2015 (Narrative date)

 There are an estimated 155,000 people living in modern slavery in South Africa (GSI 2018). South Africa remains a source, transit and destination country for men, women and children subjected to forced labour and sex trafficking. South African children were recruited from poor, rural areas to urban centres, such as Johannesburg, Cape Town, Durban, and Bloemfontein, where girls were subjected to sex trafficking and domestic servitude and boys are forced to work in street vending, food service, begging, criminal activities, and agriculture. Local criminal rings organized child sex trafficking, Russian and Bulgarian crime syndicates facilitated trafficking within the Cape Town commercial sex industry, and Thai and Chinese nationals often organized the sex trafficking of Asian men and women. Nigerian syndicates dominated the commercial sex industry in several provinces. To a lesser extent, syndicates recruited South African women to Europe and Asia, where some are forced into prostitution, domestic servitude, or drug smuggling.

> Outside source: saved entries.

Relaxed point defects in Ba2TiHfO6 (Fm-3m)

Each is one defect in a periodic cell, named by the atoms that it adds and removes. Nearby atoms may have rearranged, and its site needn't be the most stable one. Unless it was free, the lattice is the bulk crystal's, which may come from another functional.

Ti in place of one Ba atom (Ba11Hf6O36Ti7, charge +2), loosely relaxed in r2SCAN:
60
Lattice="8.1643 4.0822 -4.0822 4.0822 -8.1643 -4.0822 -4.0822 -4.0822 -8.1643" pbc="T T T"
Ba 6.178 -6.188 -14.272
O 8.523 -6.171 -12.579
O 2.088 -8.119 -12.267
O 6.119 -8.094 -12.297
O 4.109 -2.042 -12.292
Ti 4.027 -8.175 -12.201
O 4.077 -6.164 -12.246
O 6.233 -4.179 -12.24
Hf 4.074 -4.112 -12.205
O 8.256 -4.183 -10.356
O 4.168 -8.185 -10.307
O 4.137 -0.087 -10.294
O -0.118 -8.044 -10.199
Ba 2.025 -6.123 -10.202
Ba 6.109 -6.122 -10.197
O 0.004 -4.101 -10.247
O 4.051 -4.067 -10.168
Ba 2.025 -2.04 -10.219
Ba 6.106 -2.047 -10.245
O 2.078 -8.505 -8.499
O -2.121 -4.136 -8.315
O 8.121 -1.951 -8.328
O 0.044 -1.942 -8.311
Ti -0.022 -8.116 -8.212
Hf 4.115 -8.097 -8.171
O 8.139 -6.172 -8.157
O 4.018 -6.085 -8.206
O 6.056 -4.09 -8.223
Hf 8.158 -4.123 -8.155
O 10.227 -4.075 -8.157
Hf -0.063 -3.967 -8.162
O 4.114 -2.079 -8.163
Hf 4.015 -0.041 -8.161
O 0.053 -6.179 -8.099
O 2.027 -4.058 -8.069
Ti 4.072 -4.062 -8.133
Ti -4.026 -4.049 -8.117
Ti 8.271 -0.114 -8.079
O 6.173 0.187 -8.14
O 3.996 -8.14 -6.151
O 4.111 -4.1 -6.19
O 8.214 -0.054 -6.222
Ba 2.084 -6.16 -6.127
Ba 6.13 -6.11 -6.109
O 8.137 -4.005 -6.148
O -0.503 -3.599 -6.077
Ba 6.119 -2.065 -6.106
Ba 2.028 -2.028 -6.137
O 4.072 0.051 -6.108
Ba 6.133 2.063 -5.942
Ti -1.795 -2.304 -5.063
O 1.943 -4.062 -4.227
O 4.045 -6.172 -4.095
O -0.187 -2.087 -4.076
O 4.079 -1.988 -4.132
O 2.07 -0.046 -4.089
Ti 4.075 -0.045 -4.078
O 6.082 -0.018 -4.106
Hf 4.15 -4.123 -4.042
Ba 2.03 -2.009 -2.042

At 13 years old, Ella* was abducted by a boy from her school and forced to marry him. She was taken from Lesotho to South Africa, kept in the house and sexually assaulted every night. She was finally able to escape after three months.

I was abducted by a boy from my school after winter class. He tightly grabbed me by my hand and took me to his house. I was taken into the home for two months and forced to stay there. He took me to be his wife. I do not remember much of this time except that the mother would talk bad about me because I would not perform the duties of a wife. I was kept in one of the rooms where every night I was sexually assaulted. They were always there so I could not escape.

After two months the boy’s stepmother, took me from Lesotho to South Africa to buy clothes that symbolizes that I am no longer a young girl but a woman who is married culturally to her stepson. During this time, she called my sister who lives in the area I was in so she could visit me. I told my sister what was going on and what happened to me. The next month I escaped from the boy and his stepmother and ran away to my sister.

Later I learned that my parents were in negotiations with the boy’s family to force me in an unwanted marriage against my will. My sister phoned our parents and they did not deny the allegations instead they told her to return me to the alleged mother in law because they said I was married, and they couldn’t do anything. When she tried to talk the parents out of the forced marriage, they told her that if she takes me away from that family then she would be responsible to pay for my fees.

After speaking with my family my sister took me to the police station. The police station referred me to a social worker who to me to a place to stay for some time. I was moved to another center where I stayed with my sister, but the alleged mother in law kept threatening my sister. Because of the threats, the social worker referred the case to the local Embassy. They brought me back to Lesotho.